Question

A current carrying wire heats a metal rod. The wire provides a constant power $P$to the rod. The metal rod is enclosed in an insulated container. It is observed that the temperature ($T$) in the metal rod changes with time ($t$) as $T\left(t\right)=T_0(1+\beta t^{1/4})$ where $\beta$ is a constant with appropriate dimension of temperature.
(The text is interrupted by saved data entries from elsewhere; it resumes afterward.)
DFT results

formula, space group, case, method, remark, result, observed
Nb2Co, No. 140, "(110) biaxial strain, ε = -3%", PET-OMAD-S (machine-learned potential), -, "energy relative to the unstrained cell 13.65 meV/atom; mean in-plane stress, positive in tension -5.565 GPa", -
CuIn2SnBi, No. 156, -, SG4, -, energy of formation 0.07 eV per atom, -
RhCu2, No. 139, -, PBEsol, -, "density of states within about 0.2 eV of the Fermi level 1.075 states/eV per atom; mean Fermi velocity 3.162 10⁵ m/s; Drude plasma energy (mean over directions) 5.894 eV; Drude plasma energy (in the basal plane) 6.588 eV; Drude plasma energy (along c) 4.176 eV; resistivity times mean free path, ρλ (mean over directions) 6.795 10⁻¹⁶ Ω m²", -
Ir2GeSb, No. 26, -, vdW-DF-cx, doubtful: it includes the strain energy of another functional's geometry, energy of formation -0.12 eV per atom, -
Mn2Ge, No. 194, +1% biaxial (0001) strain at constant perpendicular cell length, r2SCAN+SOC, -, "density of states within about 0.2 eV of the Fermi level 0.562 states/eV per atom; largest spin moment on one atom 3.455 μB; largest orbital moment on one atom, in size 0.014 μB", -
LaPtP, No. 194, -, r2SCAN+SOC, -, volume 21.2 Å³ per atom, -
ZnO, F-43m, -1.6% biaxial strain in the (110) plane, r2SCAN, -, volume 11.7 Å³ per atom, "unstrained ZnO (P63mc): volume 11.90 Å³/atom (293 K, diffraction)"
CdBe3SeTe3, No. 160, at p = 2 GPa, HSE06, -, calculated smallest direct gap 2.845 eV, -
ScMnCuPt, F-43m, -, HSE06, -, net moment 1.14 μB per atom, -
Ag3Ga, No. 221, "(111) biaxial strain, ε = +1.6%", WC+SOC, -, density of states within about 0.2 eV of the Fermi level 0.325 states/eV per atom; mean Fermi velocity 10.95 10⁵ m/s, -
ZrTa2CN2, No. 107, -, rMS-RPBEl, -, calculated band gap 0.00 eV, -
LiBSe2, No. 122, -, PBEsol, -, energy of formation -0.57 eV per atom, -
Sr2Pd2Au2SiGe3, No. 5, -, PET-OMat-S (machine-learned potential), -, bulk modulus 72 GPa, -
K3ZnF6, No. 2, "(001) biaxial strain, ε = +1.5%", HSE03, -, "energy relative to the unstrained cell 1.061 meV/atom; mean in-plane stress, positive in tension 0.636 GPa", -
ZrAl3-type Pd3In, I4/mmm, -1% uniaxial strain along [001], r2SCAN, -, calculated band gap 0.00 eV, -
MgCd2BeSe4, No. 6, -, DD-RSH-CAM, -, calculated band gap 2.80 eV, -
POBr, P4/nmm, -, LDA, doubtful: it includes the strain energy of another functional's geometry, energy of formation -0.84 eV per atom, -
RbO, No. 71, -, PBEsol, -, mean electron mass 0.66 electron masses, -
YInGa, P3m1, -, PBEsol, -, volume 22.1 Å³ per atom, -
GaAl3As3Sb, No. 156, "(0001) biaxial strain, ε = +1.2%", HSE06, -, calculated band gap 0.81 eV, -
BeZn3TeS3, No. 160, -, r2SCAN, -, lowest optical phonon at the zone centre (negative if imaginary) 82.33 cm⁻¹, -
A15 triniobium tin, -, -2% [111] uniaxial strain, sX-LDA, -, calculated band gap 0.00 eV, "unstrained Nb3Sn (A15, Pm-3n): band gap 0 eV (a metal, no gap)"
Bi4O7, No. 2, +3% biaxial (100) strain at constant perpendicular cell length, HSE06, -, calculated smallest direct gap 2.487 eV, unstrained Bi4O7 (P-1): band gap 1.89 eV (optical gap quoted from earlier work)
CaAuZn2Sn, I4mm, -, HSE06, -, energy of formation -0.42 eV per atom, -
Co2Al2Si, No. 164, -, HSE06, without LO-TO splitting, top optical phonon 394 cm⁻¹, -
TiMo2Ru, I4/mmm, -, HSE06, -, density of states within about 0.2 eV of the Fermi level 0.287 states/eV per atom, -
Ti3Ru, No. 71, "(001) biaxial strain, ε = -2%", r2SCAN+SOC, -, density of states within about 0.2 eV of the Fermi level 1.012 states/eV per atom; mean Fermi velocity 2.745 10⁵ m/s, -
CaReF6, R-3m, on the lattice of SrReF6, DD-RSH-CAM, -, largest spin moment on one atom 1.963 μB, -
YRuZn, No. 187, -, RPA@r2SCAN, -, energy of formation -0.27 eV per atom, -
AlScIn2N4, No. 65, -, r2SCAN, -, lowest optical phonon at the zone centre (negative if imaginary) 80.56 cm⁻¹, -
V3Cu2, I4/mmm, at 3 GPa, HISS, -, density of states within about 0.2 eV of the Fermi level 0.476 states/eV per atom, -
CrSn2, No. 139, -, PBEsol, -, bulk modulus 115 GPa, -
Computed values

Task: estimate the PBEsol+DMFT result for C15 NbCo2 (Fd-3m).
Answer: max. long-lived d moment (PM state) 0.258 Bohr magnetons, largest instantaneous d-electron local moment 1.756 Bohr magnetons and mass enhancement m*/m 1.401

Task: estimate the PBEsol+DMFT result for TaCr2Ga (P4/mmm).
Answer: max. long-lived d moment (PM state) 1.242 Bohr magnetons, largest instantaneous d-electron local moment 2.323 Bohr magnetons and mass enhancement m*/m 2.477

Q: What does PBEsol+DMFT give for WC-type MoC (-0.75% isotropic strain within the (0001) plane)?
A: The max. long-lived d moment (PM state) is 0.020 Bohr magnetons, the largest instantaneous d-electron local moment is 1.702 Bohr magnetons and the mass enhancement m*/m is 1.059.

Task: estimate the PBEsol+DMFT result for C12H12Br4CuN2 (P-1) (P = 2 GPa).
Answer: max. long-lived d moment (PM state) 0.207 Bohr magnetons and largest instantaneous d-electron local moment 0.552 Bohr magnetons

Q: What does PBEsol+DMFT give for L12 CrPt3 (Pm-3m)?
A: The max. long-lived d moment (PM state) is 3.369 Bohr magnetons and the largest instantaneous d-electron local moment is 3.649 Bohr magnetons.

Task: estimate the PBEsol+DMFT result for ε-Fe3Ge (uniaxial [0001] strain of +1.2%).
Answer: max. long-lived d moment (PM state) 1.390 Bohr magnetons, largest instantaneous d-electron local moment 2.147 Bohr magnetons and mass enhancement m*/m 3.478

Task: estimate the PBEsol+DMFT result for NbW3Se7Te (P3m1).
Answer: max. long-lived d moment (PM state) 0.238 Bohr magnetons, largest instantaneous d-electron local moment 1.711 Bohr magnetons and mass enhancement m*/m 1.119

Task: estimate the PBEsol+DMFT result for Co2Ga2Se5 (P-3m1) (P = 3 GPa).
Answer: max. long-lived d moment (PM state) 0.870 Bohr magnetons, largest instantaneous d-electron local moment 1.556 Bohr magnetons and mass enhancement m*/m 3.224

Task: estimate the PBEsol+DMFT result for MnPd2PtNi4 (P4/mmm).
Answer: max. long-lived d moment (PM state) 3.837 Bohr magnetons and largest instantaneous d-electron local moment 3.949 Bohr magnetons

Q: What does PBEsol+DMFT give for SrPd2AsP3 (Imm2)?
A: The max. long-lived d moment (PM state) is 0.000 Bohr magnetons, the largest instantaneous d-electron local moment is 0.712 Bohr magnetons and the mass enhancement m*/m is 1.018.

Q: What does PBEsol+DMFT give for NiCo5Ge3 (P6_3/mcm) (P = 4 GPa)?
A: The max. long-lived d moment (PM state) is 0.347 Bohr magnetons, the largest instantaneous d-electron local moment is 1.447 Bohr magnetons and the mass enhancement m*/m is 1.581.

Q: What does PBEsol+DMFT give for Ni2Se3 (Cmcm)?
A: The max. long-lived d moment (PM state) is 0.055 Bohr magnetons and the largest instantaneous d-electron local moment is 0.984 Bohr magnetons.

Q: What does PBEsol+DMFT give for BaVMnP2 (I-4m2)?
A: The max. long-lived d moment (PM state) is 1.909 Bohr magnetons and the largest instantaneous d-electron local moment is 2.601 Bohr magnetons.

Task: estimate the PBEsol+DMFT result for Cr3PtAu4 (P2/m) (uniaxially strained by +2.4% along [100], zero transverse strain).
Answer: max. long-lived d moment (PM state) 4.380 Bohr magnetons and largest instantaneous d-electron local moment 4.458 Bohr magnetons

Task: estimate the PBEsol+DMFT result for ReCo2Ge (Fm-3m) (at the lattice parameters of MnCo2Ge).
Answer: max. long-lived d moment (PM state) 0.345 Bohr magnetons, largest instantaneous d-electron local moment 1.410 Bohr magnetons and mass enhancement m*/m 1.368

Q: What does PBEsol+DMFT give for Ta2VFe3 (R-3m) (+4.5% equibiaxial strain in (0001), other strain components zero)?
A: The max. long-lived d moment (PM state) is 0.513 Bohr magnetons, the largest instantaneous d-electron local moment is 1.883 Bohr magnetons and the mass enhancement m*/m is 1.437.

Task: estimate the PBEsol+DMFT result for Mn3Fe2Pt (P3m1) (remark: not the ground state).
Answer: max. long-lived d moment (PM state) 3.641 Bohr magnetons and largest instantaneous d-electron local moment 3.779 Bohr magnetons

Q: What does PBEsol+DMFT give for Rb2LiCrI6 (P-3m1) (-0.75% isotropic strain within the (0001) plane)?
A: The max. long-lived d moment (PM state) is 3.330 Bohr magnetons and the largest instantaneous d-electron local moment is 3.516 Bohr magnetons.

Task: estimate the PBEsol+DMFT result for ScMnRh2 (P4/mmm).
Answer: max. long-lived d moment (PM state) 3.888 Bohr magnetons and largest instantaneous d-electron local moment 4.001 Bohr magnetons

Task: estimate the PBEsol+DMFT result for ZrMnZn3Hg (R3m) (uniaxially strained by +2.4% along [0001], zero transverse strain).
Answer: max. long-lived d moment (PM state) 2.477 Bohr magnetons and largest instantaneous d-electron local moment 3.007 Bohr magnetons

Q: What does PBEsol+DMFT give for NbPt (Pmma) (shear strain of +3.6% between the [010] and [001] directions)?
A: The max. long-lived d moment (PM state) is 0.148 Bohr magnetons, the largest instantaneous d-electron local moment is 1.742 Bohr magnetons and the mass enhancement m*/m is 1.122.

Task: estimate the PBEsol+DMFT result for PbVO3 (P4/mmm).
Answer: max. long-lived d moment (PM state) 0.428 Bohr magnetons, largest instantaneous d-electron local moment 1.587 Bohr magnetons and mass enhancement m*/m 1.650

Q: What does PBEsol+DMFT give for In3TiCu2O6 (C2/m)?
A: The max. long-lived d moment (PM state) is 0.721 Bohr magnetons, the largest instantaneous d-electron local moment is 1.515 Bohr magnetons and the mass enhancement m*/m is 1.966.

Q: What does PBEsol+DMFT give for HfV2SnS8 (P2/m) (at the lattice parameters of TiV2SnS8)?
A: The max. long-lived d moment (PM state) is 0.971 Bohr magnetons, the largest instantaneous d-electron local moment is 1.939 Bohr magnetons and the mass enhancement m*/m is 1.722.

Calculated properties

At the PET-OMat-S (machine-learned potential) level, Al6Mn (Cmcm) (under uniaxial strain of -1.6% in the [010] direction) shows a cell volume per atom of 15.2 Å³/atom. At the r²SCAN+D4 level, CdHg2S2Se (R3m) (-1.5% (0001) biaxial strain) shows a cell volume per atom of 26.3 Å³/atom. As measured, unstrained In6S7 (P21/m) has a volume of 22.86 Å³/atom (diffraction). At the DFT (r2SCAN) level, In6S7 (P21/m) (-0.75% (001) biaxial strain) shows a cell volume per atom of 23.3 Å³/atom. At the EAM (force field) level, PdTa (P4/nmm) (under uniaxial strain of +2% in the [100] direction) shows a cell volume per atom of 17.2 Å³/atom. At the HISS level, B2GaNSb2 (P3m1) shows a cell volume per atom of 15.7 Å³/atom. At the DFT (PBEsol) level, CsSe2Ti (C2/c) shows a cell volume per atom of 34.0 Å³/atom. At the PET-OMat-S (machine-learned potential) level, HfTi2N3 (C2/m) (-1% biaxial strain in the (010) plane) shows a cell volume per atom of 10.3 Å³/atom. According to DFT (r2SCAN), CrGeTa (P-62m) has a cell volume per atom of 14.5 Å³/atom. According to MACE-MPA-0 (machine-learned potential), Al3Ca2MgPt4 (P-4m2) has a cell volume per atom of 19.5 Å³/atom. At the DFT (r2SCAN) level, MgPtNiIn (F-43m) (+1% uniaxial strain along [111]) shows a cell volume per atom of 15.7 Å³/atom. When Mg4Ta2O9 (P-3c1) is measured, the volume is 10.82 Å³/atom (diffraction). According to DFT (PBEsol), Mg4Ta2O9 (P3c1) has a cell volume per atom of 10.8 Å³/atom. At the hybrid DFT (HSE06) level, ordered GaAs0.2Sb0.8 (I-4) (+0.75% (110) biaxial strain) shows a cell volume per atom of 27.9 Å³/atom. Experimentally, CoGa (Pm-3m) has a volume of 11.92 Å³/atom (diffraction). According to DFT-LDA, B2 CoGa (Pm-3m) has a cell volume per atom of 11.2 Å³/atom. At the PET-MAD-S 1.6+D3(BJ) (machine-learned potential) level, C26H12F6P2S4 (P-1) shows a cell volume per atom of 11.9 Å³/atom. At the SevenNet-l3i5 (machine-learned potential) level, BaCo2Ga5 (Immm) shows a cell volume per atom of 18.7 Å³/atom. At the DFT (PBEsol) level, FeRe (Pmma) shows a cell volume per atom of 12.2 Å³/atom. According to PET-OMat-S (machine-learned potential), Ba2Ni3O2Sb2 (I4/mmm) (remark: doubtful: it relaxed to a cell whose proportions differ from the given one's by over 8%) has a cell volume per atom of 20.1 Å³/atom. At the DFT (PBEsol) level, C4Mo2SiZr (P3m1) shows a cell volume per atom of 12.7 Å³/atom. As measured, C4H4N6S2 (C2/c) at ambient pressure has a volume of 11.82 Å³/atom (293 K, diffraction). At the r²SCAN+D3(BJ) level, C4H4N6S2 (C2/c) (at p = 2 GPa) shows a cell volume per atom of 10.3 Å³/atom. According to hybrid DFT (HSE06), Cd4HgS2Te3 (Cm) has a cell volume per atom of 31.1 Å³/atom. According to DFT (r2SCAN), Au2In4Sn (I4mm) has a cell volume per atom of 23.3 Å³/atom. At the SevenNet-l3i5 (machine-learned potential) level, Sc2AsSb (R-3m) shows a cell volume per atom of 23.0 Å³/atom. According to DFT (r2SCAN), Au2CdGeTe4 (Fmm2) has a cell volume per atom of 31.6 Å³/atom. According to hybrid DFT (HSE06), Cr2HfV5 (I4/mmm) has a cell volume per atom of 13.5 Å³/atom. At the DFT-LDA level, N3NbTiV (P3m1) shows a cell volume per atom of 9.2 Å³/atom. According to r²SCAN+D3(BJ), ordered In0.5Al0.5P0.5As0.5 (P3m1) (under uniaxial strain of -1.5% in the [1-100] direction) has a cell volume per atom of 23.7 Å³/atom. According to DFT-LDA, Cu4IrNb (F-43m) has a cell volume per atom of 12.2 Å³/atom. At the DFT (r2SCAN) level, CoCr8 (I4/mmm) (+3% (001) biaxial strain) (remark: doubtful) shows a cell volume per atom of 11.8 Å³/atom. According to HSEsol, BaMnAs (P4/nmm) (at 4.5 GPa) (remark: doubtful: it relaxed to a cell whose proportions differ from the given one's by over 8%) has a cell volume per atom of 23.3 Å³/atom. At the PET-OMAD-S (machine-learned potential) level, C2GeSi4 (R3m) (+1.5% (0001) biaxial strain) shows a cell volume per atom of 14.6 Å³/atom. As measured, C6H4BrNO (P21) has a volume of 11.84 Å³/atom (100 K, diffraction). According to HSE06+D3, C6H4BrNO (P21) (remark: doubtful: it relaxed to a cell whose proportions differ from the given one's by over 8%) has a cell volume per atom of 12.7 Å³/atom. Experimentally, Al4C6Zr3 (R3m) has a volume of 11.97 Å³/atom (diffraction). According to DFT (r2SCAN), Al4C6Zr3 (R-3m) has a cell volume per atom of 12.2 Å³/atom.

The heat capacity of metal is:

• A. $\frac{4P{\left(T\left(t\right)-T_0\right)}^3}{{\beta }^4{T_0}^4}$
• B. $\frac{4P{\left(T\left(t\right)-T_0\right)}^2}{{\beta }^4{T_0}^3}$
• C. $\frac{4P{\left(T\left(t\right)-T_0\right)}^3}{{\beta }^4{T_0}^5}$
• D. $\frac{4P{\left(T\left(t\right)-T_0\right)}^3}{{\beta }^4{T_0}^2}$

Answer 1

The correct option is A

$\frac{4P{\left(T\left(t\right)-T_0\right)}^3}{{\beta }^4{T_0}^4}$

Step 1. Given data:

Temperature as function of time,$T\left(t\right)=T_0(1+\beta t^{1/4})$ $\left(1\right)$

Step 2. Finding the heat capacity:

Heat capacity, $H=\frac{dQ}{dT}$

$H=\frac{dQ}{dT}\times \frac{dt}{dt}=P\times \frac{1}{{\displaystyle \frac{dT}{dt}}}$ $\left(2\right)$

Where $dQ$ is the heat energy supplied and $dT$ is corresponding change in temperature

$P$ is the the rate of heat energy

Differentiating equation $\left(1\right)$, we get

$\frac{dT}{dt}=T_0\left(\beta \frac{1}{4}{t}^{-3/4}\right)$ $\left(3\right)$

Also, rearranging equation $\left(1\right)$,

$T\left(t\right)-T_0=T_0\beta t^{1/4}$

$\Rightarrow t={\left(\frac{T\left(t\right)-T_0}{T_0\beta }\right)}^4$

Putting equation $\left(3\right)$ and value of $t$ in equation $\left(2\right)$, we get

$H=\frac{4P{\left(T\left(t\right)-T_0\right)}^3}{{\beta }^4{T_0}^4}$

Hence, option A is correct